**PROBLEM TO SOLVE:**
Retype the records that come next, word for word.

Start of DATA SUPPLIED

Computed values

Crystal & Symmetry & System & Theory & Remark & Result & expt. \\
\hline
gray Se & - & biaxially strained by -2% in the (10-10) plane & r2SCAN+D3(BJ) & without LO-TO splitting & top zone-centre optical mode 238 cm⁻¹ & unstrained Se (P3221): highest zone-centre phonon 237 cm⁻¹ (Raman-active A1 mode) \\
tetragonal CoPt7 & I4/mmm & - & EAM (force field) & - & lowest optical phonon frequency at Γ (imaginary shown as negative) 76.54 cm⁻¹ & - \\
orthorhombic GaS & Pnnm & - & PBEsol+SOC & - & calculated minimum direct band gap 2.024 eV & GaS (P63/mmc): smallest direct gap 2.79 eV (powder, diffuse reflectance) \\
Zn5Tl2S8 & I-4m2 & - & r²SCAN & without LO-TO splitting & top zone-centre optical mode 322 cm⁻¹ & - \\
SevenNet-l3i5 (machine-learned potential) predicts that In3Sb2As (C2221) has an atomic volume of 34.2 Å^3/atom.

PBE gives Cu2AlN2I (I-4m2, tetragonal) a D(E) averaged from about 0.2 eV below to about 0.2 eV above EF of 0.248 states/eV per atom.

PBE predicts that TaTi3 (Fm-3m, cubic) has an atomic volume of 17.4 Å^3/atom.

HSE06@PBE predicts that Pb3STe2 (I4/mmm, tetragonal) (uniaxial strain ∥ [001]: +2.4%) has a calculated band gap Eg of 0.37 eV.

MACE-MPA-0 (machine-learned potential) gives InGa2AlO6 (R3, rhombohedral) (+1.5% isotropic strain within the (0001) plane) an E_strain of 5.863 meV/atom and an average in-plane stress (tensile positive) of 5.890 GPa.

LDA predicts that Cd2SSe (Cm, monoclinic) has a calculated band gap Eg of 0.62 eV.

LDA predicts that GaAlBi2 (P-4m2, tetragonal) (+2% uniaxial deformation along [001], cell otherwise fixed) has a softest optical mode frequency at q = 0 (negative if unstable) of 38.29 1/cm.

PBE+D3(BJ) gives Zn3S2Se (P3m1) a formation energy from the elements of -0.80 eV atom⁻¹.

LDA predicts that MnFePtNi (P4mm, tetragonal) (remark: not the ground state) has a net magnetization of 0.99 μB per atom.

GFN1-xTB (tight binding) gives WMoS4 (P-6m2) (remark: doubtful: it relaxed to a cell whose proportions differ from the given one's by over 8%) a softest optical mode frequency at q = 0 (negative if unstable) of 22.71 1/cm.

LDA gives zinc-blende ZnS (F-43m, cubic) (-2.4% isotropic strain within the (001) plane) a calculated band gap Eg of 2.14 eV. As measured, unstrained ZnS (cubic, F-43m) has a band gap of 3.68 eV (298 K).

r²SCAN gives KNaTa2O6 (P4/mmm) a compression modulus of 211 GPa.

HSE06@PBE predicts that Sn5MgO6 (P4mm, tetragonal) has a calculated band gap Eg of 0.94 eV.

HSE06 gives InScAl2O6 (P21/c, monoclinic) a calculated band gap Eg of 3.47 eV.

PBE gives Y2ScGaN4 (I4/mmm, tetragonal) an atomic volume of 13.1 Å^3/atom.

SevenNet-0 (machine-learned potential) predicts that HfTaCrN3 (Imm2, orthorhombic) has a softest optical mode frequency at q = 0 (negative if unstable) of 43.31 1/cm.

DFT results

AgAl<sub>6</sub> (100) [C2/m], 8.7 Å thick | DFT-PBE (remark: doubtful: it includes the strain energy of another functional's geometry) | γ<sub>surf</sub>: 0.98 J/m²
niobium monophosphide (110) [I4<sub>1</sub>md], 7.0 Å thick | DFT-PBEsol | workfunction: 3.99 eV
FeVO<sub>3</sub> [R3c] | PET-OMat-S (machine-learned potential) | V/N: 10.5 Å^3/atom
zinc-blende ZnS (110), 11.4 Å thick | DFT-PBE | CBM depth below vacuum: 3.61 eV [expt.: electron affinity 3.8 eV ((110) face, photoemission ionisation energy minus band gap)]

End of DATA SUPPLIED

**TASK ANSWER:**
Computed values

Crystal & Symmetry & System & Theory & Remark & Result & expt. \\
\hline
gray Se & - & biaxially strained by -2% in the (10-10) plane & r2SCAN+D3(BJ) & without LO-TO splitting & top zone-centre optical mode 238 cm⁻¹ & unstrained Se (P3221): highest zone-centre phonon 237 cm⁻¹ (Raman-active A1 mode) \\
tetragonal CoPt7 & I4/mmm & - & EAM (force field) & - & lowest optical phonon frequency at Γ (imaginary shown as negative) 76.54 cm⁻¹ & - \\
orthorhombic GaS & Pnnm & - & PBEsol+SOC & - & calculated minimum direct band gap 2.024 eV & GaS (P63/mmc): smallest direct gap 2.79 eV (powder, diffuse reflectance) \\
Zn5Tl2S8 & I-4m2 & - & r²SCAN & without LO-TO splitting & top zone-centre optical mode 322 cm⁻¹ & - \\
SevenNet-l3i5 (machine-learned potential) predicts that In3Sb2As (C2221) has an atomic volume of 34.2 Å^3/atom.

PBE gives Cu2AlN2I (I-4m2, tetragonal) a D(E) averaged from about 0.2 eV below to about 0.2 eV above EF of 0.248 states/eV per atom.

PBE predicts that TaTi3 (Fm-3m, cubic) has an atomic volume of 17.4 Å^3/atom.

HSE06@PBE predicts that Pb3STe2 (I4/mmm, tetragonal) (uniaxial strain ∥ [001]: +2.4%) has a calculated band gap Eg of 0.37 eV.

MACE-MPA-0 (machine-learned potential) gives InGa2AlO6 (R3, rhombohedral) (+1.5% isotropic strain within the (0001) plane) an E_strain of 5.863 meV/atom and an average in-plane stress (tensile positive) of 5.890 GPa.

LDA predicts that Cd2SSe (Cm, monoclinic) has a calculated band gap Eg of 0.62 eV.

LDA predicts that GaAlBi2 (P-4m2, tetragonal) (+2% uniaxial deformation along [001], cell otherwise fixed) has a softest optical mode frequency at q = 0 (negative if unstable) of 38.29 1/cm.

PBE+D3(BJ) gives Zn3S2Se (P3m1) a formation energy from the elements of -0.80 eV atom⁻¹.

LDA predicts that MnFePtNi (P4mm, tetragonal) (remark: not the ground state) has a net magnetization of 0.99 μB per atom.

GFN1-xTB (tight binding) gives WMoS4 (P-6m2) (remark: doubtful: it relaxed to a cell whose proportions differ from the given one's by over 8%) a softest optical mode frequency at q = 0 (negative if unstable) of 22.71 1/cm.

LDA gives zinc-blende ZnS (F-43m, cubic) (-2.4% isotropic strain within the (001) plane) a calculated band gap Eg of 2.14 eV. As measured, unstrained ZnS (cubic, F-43m) has a band gap of 3.68 eV (298 K).

r²SCAN gives KNaTa2O6 (P4/mmm) a compression modulus of 211 GPa.

HSE06@PBE predicts that Sn5MgO6 (P4mm, tetragonal) has a calculated band gap Eg of 0.94 eV.

HSE06 gives InScAl2O6 (P21/c, monoclinic) a calculated band gap Eg of 3.47 eV.

PBE gives Y2ScGaN4 (I4/mmm, tetragonal) an atomic volume of 13.1 Å^3/atom.

SevenNet-0 (machine-learned potential) predicts that HfTaCrN3 (Imm2, orthorhombic) has a softest optical mode frequency at q = 0 (negative if unstable) of 43.31 1/cm.

DFT results

AgAl<sub>6</sub> (100) [C2/m], 8.7 Å thick | DFT-PBE (remark: doubtful: it includes the strain energy of another functional's geometry) | γ<sub>surf</sub>: 0.98 J/m²
niobium monophosphide (110) [I4<sub>1</sub>md], 7.0 Å thick | DFT-PBEsol | workfunction: 3.99 eV
FeVO<sub>3</sub> [R3c] | PET-OMat-S (machine-learned potential) | V/N: 10.5 Å^3/atom
zinc-blende ZnS (110), 11.4 Å thick | DFT-PBE | CBM depth below vacuum: 3.61 eV [expt.: electron affinity 3.8 eV ((110) face, photoemission ionisation energy minus band gap)]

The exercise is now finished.